**Task directions:** Note every line in the entries that contains the string "zone", and copy it.

──────────

Cd4SSe3 [R3m] by Stillinger-Weber (force field) => lowest zone-center optical phonon frequency (negative if imaginary) 51.66 1/cm
tetragonal LuScZnIn intermetallic [I4/mmm], (110) in-plane biaxial strain of +1.5% by GGA-PBEsol => average volume per atom 21.1 A^3/atom
Ti5Mo [P-1] by GGA-PBEsol => lowest zone-center optical phonon frequency (negative if imaginary) 121.8 1/cm
hexagonal MgGeS2 [P63mc] by DFT-LDA => theoretical electronic band gap 1.21 eV
rhombohedral Al2GaB6 (aluminum gallium boride) [R-3m] by r²SCAN => a-axis lattice constant 5.226 angstrom, lattice parameter c 10.02 angstrom, mass density 3.963 g/cc, mean nearest-neighbour (NN) spacing 1.961 angstrom
GeNH6F [R3m] by PBEsol+D3 => theoretical electronic band gap 4.69 eV
YRh2NiB [P4/mmm], -2% uniaxial strain along [100] by r²SCAN (remark: without LO-TO splitting) => highest-frequency Γ mode without LO–TO splitting 578 1/cm
tetragonal Cs2HfBr4I2 [I4/mmm] by r²SCAN => mass density 4.692 g/cc, mean nearest-neighbour (NN) spacing 2.976 angstrom, a-axis lattice constant 8.006 angstrom, lattice parameter c 11.24 angstrom, mean Cs–neighbor distance (12 nearest neighbors) 3.997 angstrom
rhombohedral PbCrF6 (lead chromium fluoride) [R-3] by GGA-PBEsol => electronic density of states near the Fermi level (within about 0.2 eV) 0.866 states/eV per atom, spin polarization ratio near the Fermi energy 100 %, VRH shear modulus G 10.21 GPa, VRH Young's modulus 23.03 GPa, elastic modulus C11 21.24 GPa, elastic modulus C12 -3.44 GPa
Hf2TaC3 [P-3m1] by PET-OMat-S (machine-learned potential) => average volume per atom 12.0 A^3/atom
rhombohedral SrY2P (strontium yttrium phosphide) [R-3m] by HISS+SOC => electronic density of states near the Fermi level (within about 0.2 eV) 0.829 states/eV per atom, mean magnitude of the group velocity on the Fermi surface 2.924 10⁵ m/s
InB4PAs4 [I-4] by RPA@r2SCAN => E_form -0.05 eV per atom
trigonal La3SeS2 [P-3m1] by HISS => electronic density of states near the Fermi level (within about 0.2 eV) 0.453 states/eV per atom
TiMo2SiC4 [P3m1] by r²SCAN => E_form 0.08 eV per atom
trigonal TaV2SiC4 [P3m1], (10-10) in-plane biaxial strain of +2% by r²SCAN => electronic density of states near the Fermi level (within about 0.2 eV) 0.596 states/eV per atom, total energy per atom referenced to zero strain 11.04 meV atom⁻¹, mean in-plane stress σ∥ (positive = tensile) 7.348 GPa
TaRu5Si4 [P4/mmm], at 4 GPa by HSE => electronic density of states near the Fermi level (within about 0.2 eV) 0.288 states/eV per atom
rhombohedral MgCd2ZnS4 (magnesium cadmium zinc sulfide) [R3m] by HSE => theoretical smallest direct gap 2.565 eV
D022 NbPd3 [I4/mmm], (110) in-plane biaxial strain of -0.5% by PET-OMat-S (machine-learned potential) => total energy per atom referenced to zero strain 0.790 meV atom⁻¹, mean in-plane stress σ∥ (positive = tensile) -1.669 GPa
rhombohedral Ta2V3Mn intermetallic [R-3m] by HISS => theoretical electronic band gap 0.00 eV
orthorhombic Sb2GeO5 [Cmc21] by GGA-PBEsol => mean clamped-ion dielectric constant 5.246, long-wavelength index of refraction (isotropic average) 2.291
Sn2GeSi5 [R3m] by r²SCAN (remark: doubtful: the gap is so narrow that the bands may be inverted) => hole conductivity effective mass (directional harmonic mean) 0.145 m_0
monoclinic NiPd3Ag intermetallic [C2/c] by HSE => net spin moment 0.37 μB per atom
monoclinic Ti2Nb2VFe intermetallic [C2/m] by PET-OMat-S (machine-learned potential) => VRH shear modulus G 60.94 GPa, VRH Young's modulus 162.3 GPa, highest phonon frequency at q = 0 for the cell used in the calculation 364.7 1/cm, energy of mixing ΔE_mix (reference states: Ti2V3Fe and Ti2Nb3Fe, both in space group R-3m) 19.26 meV atom⁻¹, ν_VRH 0.332, vL (polycrystal) 6.048 km/s
tetragonal BaSnN2 (barium tin nitride) [P4/nmm] by PET-MAD-S 1.6 (machine-learned potential) (remark: without LO-TO splitting) => highest-frequency Γ mode without LO–TO splitting 644 1/cm
CrB-type NbB by GGA-PBEsol => E_form -0.85 eV per atom
Co3Pt [Pm-3m] by MS-B86bl => E_form -0.14 eV per atom
rhombohedral CuSCO3F3 [R-3] by r2SCAN+D3(BJ) => E_form -1.31 eV per atom
Al4NAs3 [Amm2], +3% biaxial strain in the (010) plane, other dimensions held by GGA-PBEsol => lowest zone-center optical phonon frequency (negative if imaginary) -107.2 1/cm
InGa3N3As [Cm], +2% biaxial strain in the (010) plane by GGA-PBEsol => theoretical electronic band gap 0.00 eV
cubic ZnO2 (zinc oxide) [Pa-3], (001) in-plane biaxial strain of +3% by GGA-PBEsol => theoretical electronic band gap 2.05 eV; vs measured: ZnO2 (Pa-3): band gap = 4.6 eV (nanostructure, optical absorption)
TiGe [P63/mmc] by GGA-PBEsol => average volume per atom 17.4 A^3/atom
rhombohedral La2Al2S (lanthanum aluminum sulfide) [R-3m] by HSE => elastic modulus C33 89.41 GPa, elastic modulus C44 55.25 GPa, ν_VRH 0.213, vL (polycrystal) 5.332 km/s, transverse acoustic velocity vT in polycrystalline form 3.220 km/s, θD from the mean sound velocity 360.4 K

──────────

**Solution for this task:**
Cd4SSe3 [R3m] by Stillinger-Weber (force field) => lowest zone-center optical phonon frequency (negative if imaginary) 51.66 1/cm
Ti5Mo [P-1] by GGA-PBEsol => lowest zone-center optical phonon frequency (negative if imaginary) 121.8 1/cm
Al4NAs3 [Amm2], +3% biaxial strain in the (010) plane, other dimensions held by GGA-PBEsol => lowest zone-center optical phonon frequency (negative if imaginary) -107.2 1/cm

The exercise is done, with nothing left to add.